The project lies around 900 kilometres north of Khartoum, close to the Egyptian border, within Sudan’s Block 14 mining concession, an exploration area spanning roughly 1,000 square kilometres.
Perseus acquired the asset in 2022 through its takeover of Orca Gold, positioning the company to develop what could have become one of Sudan’s largest modern gold mines.
Geological studies estimate the project contains around 2.85 million ounces of probable gold reserves and 3.34 million ounces of measured and indicated resources.
Civil war reshapes investment decisions in Sudan’s mining sector
However, the eruption of the Sudanese Civil War (2023–present) dramatically altered the country’s investment climate.

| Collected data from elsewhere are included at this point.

DFT results

Mo2TaW2 (space group Cm, no. 8)
functional: DFT-PBE
remark: doubtful: it includes the strain energy of another functional's geometry
E_f: -0.1 eV per atom

MgNi2P (space group Pnma, no. 62)
functional: revPBE
remark: doubtful: it includes the strain energy of another functional's geometry
E_f: -0.5 eV per atom

AsNbTe4, sheet
functional: DFT-PBE
E_f: -0.1 eV per atom

C3NbTa2 (space group P-62m, no. 189)
functional: DFT-PBEsol
E_f: -0.2 eV per atom

AlGaIn2O6 (space group P-6m2, no. 187)
functional: SevenNet-l3i5 (machine-learned potential)
E_f: -2.0 eV per atom

PbSiCSn (space group P3m1)
functional: r2SCAN+rVV10+SOC
remark: doubtful: it includes the strain energy of another functional's geometry
E_f: 0.4 eV per atom

Ca2LaLiO12Ti4 (space group I4/mmm, no. 139)
functional: SevenNet-l3i5 (machine-learned potential)
E_f: -3.0 eV per atom

ordered ReS0.25Te1.75 (space group P3m1, no. 156)
functional: MS2
remark: doubtful: it includes the strain energy of another functional's geometry
E_f: 0.2 eV per atom

Co6Cu5Ru3 (space group P3m1, no. 156)
functional: DFT-PBEsol
E_f: 0.2 eV per atom

AuInO2 (space group P4mm, no. 99)
functional: SevenNet-l3i5 (machine-learned potential)
remark: doubtful: it includes the strain energy of another functional's geometry
E_f: -0.3 eV per atom

Ge2MoSi2W (space group P4/mmm, no. 123)
functional: DFT-PBE
remark: doubtful: it includes the strain energy of another functional's geometry
E_f: -0.2 eV per atom

Ge2S3Sn2Te, two-dimensional crystal
functional: PET-MAD-S 1.6 (machine-learned potential)
remark: doubtful: it includes the strain energy of another functional's geometry
E_f: -0.2 eV per atom

layered perovskite MoO4Sr2
functional: DFT-PBEsol
E_f: -2.6 eV per atom

S3SeSnTi (space group P3m1, no. 156)
functional: DFT (LDA)
E_f: -0.8 eV per atom

AlPO4 (aluminium phosphate) (space group P-421m, no. 113)
functional: SevenNet-0 (machine-learned potential)
E_f: -2.2 eV per atom
measured: AlPO4 (phase not stated): formation enthalpy = -1733.8 kJ/mol (single crystal, 298 K)

CHf2N3Nb2 (space group R-3m, no. 166)
functional: optB88-vdW
remark: doubtful: it includes the strain energy of another functional's geometry
E_f: -1.4 eV per atom

VO2 (vanadium dioxide) (space group Pnma, no. 62)
functional: DFT-PBE
E_f: -2.4 eV per atom
measured: VO2 (monoclinic, P21/c): formation enthalpy = -713.8 kJ/mol, or -2.466 eV/atom (298 K)

InB5P6 (space group Amm2)
functional: optB88-vdW
E_f: 0.2 eV per atom

CrVO4-type ferric vanadate
functional: PBE+U
E_f: -2.1 eV per atom
measured: FeVO4 (P-1): formation enthalpy = -277.72 kcal/mol, or -2.0072 eV/atom (298 K)

Ga8Te2Se3S3 (space group P3m1)
functional: PET-MAD-S 1.6+D3(BJ) (machine-learned potential)
E_f: -0.6 eV per atom

CdMgS4Zn2 (space group Pm, no. 6)
functional: RPBE+D3
E_f: -0.9 eV per atom

Mn3Sn (space group P63/mmc, no. 194), ferromagnetic
functional: DFT-PBE
remark: doubtful: it includes the strain energy of another functional's geometry
E_f: 0.1 eV per atom

ordered Si0.5Sn0.5 (space group Pm-3m, no. 221)
functional: DFT-PBEsol
remark: doubtful: it includes the strain energy of another functional's geometry
E_f: 0.4 eV per atom

GaIn2N3 (space group P3m1, no. 156)
functional: MACE-MPA-0 (machine-learned potential)
E_f: -0.1 eV per atom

Although the Meyas Sand site itself has remained relatively stable due to its remote desert location, the wider security situation has complicated logistics, financing and long-term construction planning.
Perseus’s Chief Executive Officer Craig Jones said: “Perseus maintains the view that the MSGP is a high quality gold project. A strategic review of MSGP was undertaken as a result of the protracted armed conflict in Sudan and its impact on Perseus’s ability to progress the development at suitable scale.”
“The sale represents an important step for Perseus in its portfolio optimisation and allows allocation of resources to core assets and its growth strategy. Matrix Group is a proven development partner with a vision for the MSGP that aligns with the development goals of Sudan.”
For Perseus, which operates producing gold mines in Ghana and Côte d’Ivoire, the decision allows the company to concentrate on jurisdictions with lower geopolitical risk while uncertainty continues to surround Sudan’s political and security environment.